Sean Borodale, Artist-Writer-in-Residence, March 2016 – March 2017

Sean Borodale works as a writer and artist, making topographic and documentary poems written on location; this derives from a process of writing and walking for works such as Notes for an Atlas (2003), a Guardian Summer Books recommendation in 2005. Bee Journal (Jonathan Cape, 2012), his first full-length collection of poetry, shortlisted for the TS Eliot prize and Costa Book Award, was a Poetry Book Society Recommendation. Bee Journal is due to be re-issued with Vintage Classics in May 2016. His second collection Human Work (Jonathan Cape, 2015) written whilst cooking is the narrative of a voice in domesticity; a spring 2015 Poetry Book Society Recommendation and Observer Poetry Book of the Month. He was selected as a 2014 Next Generation Poet by the Poetry Book Society. He collaborated with Mark Rylance on a four-actor performance of his walking-poem Notes for an Atlas for the first London Festival of Literature at Southbank in 2007: Monument for a Witness spanned 8 nights at Festival Hall. In 2007 he co-produced lyrical 16mm film documentary of Taunton Livestock Market, Bring in Daylight; Mighty Beast was an adaptation of his film-script with producer Sara Davies for a BBC radio version of the poem. Mighty Beast won Radio Academy Gold Award for Best Feature or Documentary in 2014. His second feature for BBC’s ‘Between the Ears’ was based on his collection Bee Journal and broadcast in 2015. Printwork includes the Ice Observatory Surveys, a screen-printed text-based triptych for the MET Office in Exeter.

Image: Sean Borodale, Rescue, Courtesy the artist.

Borodale's aims for the residency are to develop three interconnected projects that bring his literary and visual arts practice into greater alignment. ‘Rescue’ will use James Joyce's novel Ulysses (set in Dublin) as map to correlate the 18 episodes of the novel with sites or events of resonance in contemporary Liverpool. Earthed in a reading of Joyce, the writing process will record experience of the echoes of one city (Dublin) through the present history, topography and community of another (Liverpool). ‘Rescue’ alludes to what is healed or sustained through remarkable achievements of the everyday, towards illumination of vivid, deep connection between Liverpool and the world by immigration, commerce, conflict, activism. The project will culminate in a manuscript of equivalent length to Ulysses for submission to publisher.

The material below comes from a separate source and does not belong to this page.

0.9963, 0.3281, 0.5533], ["Ga", 0.1676, 0.6682, 0.5142], ["Ga", 0.3338, 0.9972, 0.5149], ["Ga", 0.1656, 0.1667, 0.5136], ["Ga", 0.3336, 0.5004, 0.5136], ["Ga", 0.4995, 0.8343, 0.5146], ["Ga", 0.5016, 0.3351, 0.5144], ["Ga", 0.6666, 0.6684, 0.515], ["Ga", 0.8351, 0.001, 0.5143], ["Ga", 0.6663, 0.1653, 0.516], ["Ga", 0.8333, 0.4992, 0.5139], ["Ga", 0.0015, 0.8335, 0.514], ["Ga", 0.9984, 0.3309, 0.5144], ["N", 0.0, 0.5, 0.5013], ["N", 0.1667, 0.8333, 0.5013], ["N", 0.0, 0.0, 0.5013], ["N", 0.1667, 0.3333, 0.5013], ["N", 0.3333, 0.6667, 0.5013], ["N", 0.3333, 0.1667, 0.5013], ["N", 0.5, 0.5, 0.5013], ["N", 0.6667, 0.8333, 0.5013], ["N", 0.5, 0.0, 0.5013], ["N", 0.6667, 0.3333, 0.5013], ["N", 0.8333, 0.6667, 0.5013], ["N", 0.8333, 0.1667, 0.5013], ["Ga", 0.0, 0.5, 0.4617], ["Ga", 0.1667, 0.8333, 0.4617], ["Ga", 0.0, 0.0, 0.4617], ["Ga", 0.1667, 0.3333, 0.4617], ["Ga", 0.3333, 0.6667, 0.4617], ["Ga", 0.3333, 0.1667, 0.4617], ["Ga", 0.5, 0.5, 0.4617], ["Ga", 0.6667, 0.8333, 0.4617], ["Ga", 0.5, 0.0, 0.4617], ["Ga", 0.6667, 0.3333, 0.4617], ["Ga", 0.8333, 0.6667, 0.4617], ["Ga", 0.8333, 0.1667, 0.4617], ["N", 0.1667, 0.6667, 0.4488], ["N", 0.3333, 1.0, 0.4488], ["N", 0.1667, 0.1667, 0.4488], ["N", 0.3333, 0.5, 0.4488], ["N", 0.5, 0.8333, 0.4488], ["N", 0.5, 0.3333, 0.4488], ["N", 0.6667, 0.6667, 0.4488], ["N", 0.8333, 1.0, 0.4488], ["N", 0.6667, 0.1667, 0.4488], ["N", 0.8333, 0.5, 0.4488], ["N", 0.0, 0.8333, 0.4488], ["N", 1.0, 0.3333, 0.4488], ["Ga", 0.1667, 0.6667, 0.4093], ["Ga", 0.3333, 1.0, 0.4093], ["Ga", 0.1667, 0.1667, 0.4093], ["Ga", 0.3333, 0.5, 0.4093], ["Ga", 0.5, 0.8333, 0.4093], ["Ga", 0.5, 0.3333, 0.4093], ["Ga", 0.6667, 0.6667, 0.4093], ["Ga", 0.8333, 1.0, 0.4093], ["Ga", 0.6667, 0.1667, 0.4093], ["Ga", 0.8333, 0.5, 0.4093], ["Ga", 0.0, 0.8333, 0.4093], ["Ga", 1.0, 0.3333, 0.4093], ["N", 0.0, 0.5, 0.3964], ["N", 0.1667, 0.8333, 0.3964], ["N", 0.0, 0.0, 0.3964], ["N", 0.1667, 0.3333, 0.3964], ["N", 0.3333, 0.6667, 0.3964], ["N", 0.3333, 0.1667, 0.3964], ["N", 0.5, 0.5, 0.3964], ["N", 0.6667, 0.8333, 0.3964], ["N", 0.5, 0.0, 0.3964], ["N", 0.6667, 0.3333, 0.3964], ["N", 0.8333, 0.6667, 0.3964], ["N", 0.8333, 0.1667, 0.3964], ["Ga", 0.0, 0.5, 0.3568], ["Ga", 0.1667, 0.8333, 0.3568], ["Ga", 0.0, 0.0, 0.3568], ["Ga", 0.1667, 0.3333, 0.3568], ["Ga", 0.3333, 0.6667, 0.3568], ["Ga", 0.3333, 0.1667, 0.3568], ["Ga", 0.5, 0.5, 0.3568], ["Ga", 0.6667, 0.8333, 0.3568], ["Ga", 0.5, 0.0, 0.3568], ["Ga", 0.6667, 0.3333, 0.3568], ["Ga", 0.8333, 0.6667, 0.3568], ["Ga", 0.8333, 0.1667, 0.3568], ["N", 0.1667, 0.6667, 0.3439], ["N", 0.3333, 1.0, 0.3439], ["N", 0.1667, 0.1667, 0.3439], ["N", 0.3333, 0.5, 0.3439], ["N", 0.5, 0.8333, 0.3439], ["N", 0.5, 0.3333, 0.3439], ["N", 0.6667, 0.6667, 0.3439], ["N", 0.8333, 1.0, 0.3439], ["N", 0.6667, 0.1667, 0.3439], ["N", 0.8333, 0.5, 0.3439], ["N", 0.0, 0.8333, 0.3439], ["N", 1.0, 0.3333, 0.3439], ["H", 0.3333, 1.0, 0.3233], ["H", 0.1667, 0.1667, 0.3233], ["H", 0.3333, 0.5, 0.3233], ["H", 0.5, 0.8333, 0.3233], ["H", 0.6667, 0.6667, 0.3233], ["H", 0.6667, 0.1667, 0.3233], ["H", 0.8333, 0.5, 0.3233], ["H", 0.0, 0.8333, 0.3233], ["H", 1.0, 0.3333, 0.3233], ["Ga", 0.9989, 0.4968, 0.0008], ["Ga", 0.1632, 0.8314, 0.0013], ["Ga", 0.9925, 0.9913, 0.9978], ["Ga", 0.1641, 0.3345, 0.0001], ["Ga", 0.3411, 0.6868, 0.9997], ["Ga", 0.3281, 0.157, 0.9984], ["Ga", 0.5012, 0.5098, 0.9981], ["Ga", 0.6647, 0.8338, 0.0013], ["Ga", 0.4825, 0.9889, 0.0009], ["Ga", 0.6655, 0.3275, 0.9987], ["Ga", 0.8312, 0.6631, 0.0014], ["Ga", 0.8355, 0.1692, 0.0004], ["N", 0.1645, 0.6657, 0.0125], ["N", 0.3226, 0.9949, 0.0154], ["N", 0.1608, 0.1643, 0.012], ["N", 0.3337, 0.508, 0.0107], ["N", 0.5066, 0.8374, 0.0164], ["N", 0.4966, 0.3357, 0.0094], ["N", 0.6665, 0.6668, 0.0131], ["N", 0.8346, 0.0005, 0.0118], ["N", 0.6637, 0.1607, 0.0124], ["N", 0.8301, 0.4952, 0.0125], ["N", 0.9956, 0.8304, 0.0134], ["N", 0.9996, 0.3333, 0.0147], ["Ga", 0.1667, 0.6667, 0.0523], ["Ga", 0.3323, 0.9998, 0.0535], ["Ga", 0.1653, 0.1659, 0.0516], ["Ga", 0.3335, 0.5016, 0.0514], ["Ga", 0.501, 0.8341, 0.054], ["Ga", 0.4992, 0.3336, 0.051], ["Ga", 0.6662, 0.6666, 0.0525], ["Ga", 0.8342, 0.0004, 0.052], ["Ga", 0.6663, 0.1653, 0.0519], ["Ga", 0.8327, 0.4988, 0.0523], ["Ga", 0.9999, 0.8338, 0.0526], ["Ga", 0.0, 0.3331, 0.0531], ["N", 0.0, 0.5, 0.0654], ["N", 0.1667, 0.8333, 0.0654], ["N", 0.0, 0.0, 0.0654], ["N", 0.1667, 0.3333, 0.0654], ["N", 0.3333, 0.6667, 0.0654], ["N", 0.3333, 0.1667, 0.0654], ["N", 0.5, 0.5, 0.0654], ["N", 0.6667, 0.8333, 0.0654], ["N", 0.5, 0.0, 0.0654], ["N", 0.6667, 0.3333, 0.0654], ["N", 0.8333, 0.6667, 0.0654], ["N", 0.8333, 0.1667, 0.0654], ["Ga", 0.0, 0.5, 0.1049], ["Ga", 0.1667, 0.8333, 0.1049], ["Ga", 0.0, 0.0, 0.1049], ["Ga", 0.1667, 0.3333, 0.1049], ["Ga", 0.3333, 0.6667, 0.1049], ["Ga", 0.3333, 0.1667, 0.1049], ["Ga", 0.5, 0.5, 0.1049], ["Ga", 0.6667, 0.8333, 0.1049], ["Ga", 0.5, 0.0, 0.1049], ["Ga", 0.6667, 0.3333, 0.1049], ["Ga", 0.8333, 0.6667, 0.1049], ["Ga", 0.8333, 0.1667, 0.1049], ["N", 0.1667, 0.6667, 0.1178], ["N", 0.3333, 1.0, 0.1178], ["N", 0.1667, 0.1667, 0.1178], ["N", 0.3333, 0.5, 0.1178], ["N", 0.5, 0.8333, 0.1178], ["N", 0.5, 0.3333, 0.1178], ["N", 0.6667, 0.6667, 0.1178], ["N", 0.8333, 1.0, 0.1178], ["N", 0.6667, 0.1667, 0.1178], ["N", 0.8333, 0.5, 0.1178], ["N", 0.0, 0.8333, 0.1178], ["N", 1.0, 0.3333, 0.1178], ["Ga", 0.1667, 0.6667, 0.1574], ["Ga", 0.3333, 1.0, 0.1574], ["Ga", 0.1667, 0.1667, 0.1574], ["Ga", 0.3333, 0.5, 0.1574], ["Ga", 0.5, 0.8333, 0.1574], ["Ga", 0.5, 0.3333, 0.1574], ["Ga", 0.6667, 0.6667, 0.1574], ["Ga", 0.8333, 1.0, 0.1574], ["Ga", 0.6667, 0.1667, 0.1574], ["Ga", 0.8333, 0.5, 0.1574], ["Ga", 0.0, 0.8333, 0.1574], ["Ga", 1.0, 0.3333, 0.1574], ["N", 0.0, 0.5, 0.1703], ["N", 0.1667, 0.8333, 0.1703], ["N", 0.0, 0.0, 0.1703], ["N", 0.1667, 0.3333, 0.1703], ["N", 0.3333, 0.6667, 0.1703], ["N", 0.3333, 0.1667, 0.1703], ["N", 0.5, 0.5, 0.1703], ["N", 0.6667, 0.8333, 0.1703], ["N", 0.5, 0.0, 0.1703], ["N", 0.6667, 0.3333, 0.1703], ["N", 0.8333, 0.6667, 0.1703], ["N", 0.8333, 0.1667, 0.1703], ["Ga", 0.0, 0.5, 0.2098], ["Ga", 0.1667, 0.8333, 0.2098], ["Ga", 0.0, 0.0, 0.2098], ["Ga", 0.1667, 0.3333, 0.2098], ["Ga", 0.3333, 0.6667, 0.2098], ["Ga", 0.3333, 0.1667, 0.2098], ["Ga", 0.5, 0.5, 0.2098], ["Ga", 0.6667, 0.8333, 0.2098], ["Ga", 0.5, 0.0, 0.2098], ["Ga", 0.6667, 0.3333, 0.2098], ["Ga", 0.8333, 0.6667, 0.2098], ["Ga", 0.8333, 0.1667, 0.2098], ["N", 0.1667, 0.6667, 0.2227], ["N", 0.3333, 1.0, 0.2227], ["N", 0.1667, 0.1667, 0.2227], ["N", 0.3333, 0.5, 0.2227], ["N", 0.5, 0.8333, 0.2227], ["N", 0.5, 0.3333, 0.2227], ["N", 0.6667, 0.6667, 0.2227], ["N", 0.8333, 1.0, 0.2227], ["N", 0.6667, 0.1667, 0.2227], ["N", 0.8333, 0.5, 0.2227], ["N", 0.0, 0.8333, 0.2227], ["N", 1.0, 0.3333, 0.2227], ["H", 0.3333, 1.0, 0.2433], ["H", 0.1667, 0.1667, 0.2433], ["H", 0.3333, 0.5, 0.2433], ["H", 0.5, 0.8333, 0.2433], ["H", 0.6667, 0.6667, 0.2433], ["H", 0.6667, 0.1667, 0.2433], ["H", 0.8333, 0.5, 0.2433], ["H", 0.0, 0.8333, 0.2433], ["H", 1.0, 0.3333, 0.2433], ["O", 0.6726, 0.9783, 0.745], ["Al", 0.32, 0.172, 0.9198], ["O", 0.2053, 0.8036, 0.6057], ["O", 0.8465, 0.9416, 0.7714], ["O", 0.9987, 0.4694, 0.9638], ["O", 0.9364, 0.7464, 0.7714], ["O", 0.2743, 0.4783, 0.6954], ["P", 0.5607, 0.1722, 0.9495], ["O", 0.3471, 0.644, 0.6022], ["O", 0.1851, 0.997, 0.9219], ["O", 0.9835, 0.1632, 0.5962], ["O", 0.1266, 0.8264, 0.8786], ["O", 0.0637, 0.375, 0.8635], ["N", 0.6461, 0.2033, 0.7369], ["O", 0.4799, 0.4531, 0.6782], ["N", 0.6823, 0.9714, 0.5955], ["P", 0.0389, 0.1841, 0.7097], ["P", 0.4105, 0.1152, 0.8278], ["O", 0.4992, 0.751, 0.9256], ["Al", 0.5029, 0.9184, 0.6701], ["O", 0.245, 0.989, 0.6397], ["P", 0.7032, 0.9497, 0.6263], ["P", 0.6504, 0.7655, 0.7033], ["O", 0.043, 0.5064, 0.6006], ["O", 0.2985, 0.3204, 0.921], ["N", 0.9262, 0.1173, 0.7313], ["O", 0.8173, 0.2775, 0.6035], ["Al", 0.0872, 0.9815, 0.6321], ["O", 0.8342, 0.5391, 0.8216], ["P", 0.0039, 0.3406, 0.9528], ["N", 0.4508, 0.3789, 0.7794], ["O", 0.4404, 0.0164, 0.6078], ["O", 0.4548, 0.9801, 0.7419], ["O", 0.8024, 0.2316, 0.8563], ["P", 0.8959, 0.6857, 0.8376], ["P", 0.7719, 0.7541, 0.6501], ["O", 0.8755, 0.6553, 0.6019], ["O", 0.6147, 0.0744, 0.786], ["P", 0.9394, 0.2884, 0.844], ["O", 0.5215, 0.0465, 0.693], ["O", 0.8583, 0.0551, 0.6381], ["N", 0.5209, 0.625, 0.7177], ["P", 0.408, 0.4742, 0.7011], ["O", 0.3597, 0.401, 0.8728], ["O", 0.0448, 0.01, 0.811], ["O", 0.1411, 0.3497, 0.9632], ["P", 0.8723, 0.7586, 0.9416], ["N", 0.8825, 0.4817, 0.6384], ["O", 0.0219, 0.5872, 0.7863], ["P", 0.8104, 0.9697, 0.7434], ["O", 0.3538, 0.848, 0.6486], ["O", 0.2301, 0.1159, 0.9637], ["O", 0.2617, 0.5135, 0.9026], ["N", 0.38, 0.3731, 0.7281], ["P", 0.2872, 0.1956, 0.7275], ["O", 0.2548, 0.7366, 0.8491], ["Al", 0.5284, 0.8822, 0.9489], ["O", 0.6259, 0.9959, 0.6452], ["O", 0.5118, 0.5649, 0.9604], ["P", 0.3134, 0.9142, 0.6251], ["O", 0.1438, 0.754, 0.7467], ["P", 0.9412, 0.3891, 0.6187], ["P", 0.315, 0.2491, 0.8622], ["P", 0.1985, 0.8312, 0.8497], ["O", 0.1056, 0.1506, 0.64], ["O", 0.8799, 0.2023, 0.9635], ["O", 0.0012, 0.3432, 0.9222], ["P", 0.9651, 0.5689, 0.6665], ["O", 0.4886, 0.208, 0.9274], ["O", 0.0244, 0.579, 0.8944], ["P", 0.6046, 0.0641, 0.757], ["O", 0.6694, 0.4097, 0.6055], ["O", 0.2203, 0.3754, 0.6007], ["N", 0.9533, 0.7375, 0.9186], ["O", 0.1674,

‘Lyrigraph’ (from Greek lyric, concerning the lyre, and graphos, writing) will comprise four large screen-printed texts. The texts, as lyrigraphs, record a process of writing on site underground, in the geological 'sacrifice area' of the Mendips in Somerset; its quarries, caves, archaeological and ancient, funereal landscape. The piece will be accompanied by an essay with documentation, towards production of bookwork and exhibition; working with Hotbed Press in Manchester.

The third project is a recording of Joyce’s Ulysses, read by the diverse people of Liverpool; the point to reflect on how communities within Liverpool hold an identity through dialect. Public engagement across districts of the city, working with libraries, community groups, as well as Bluecoat.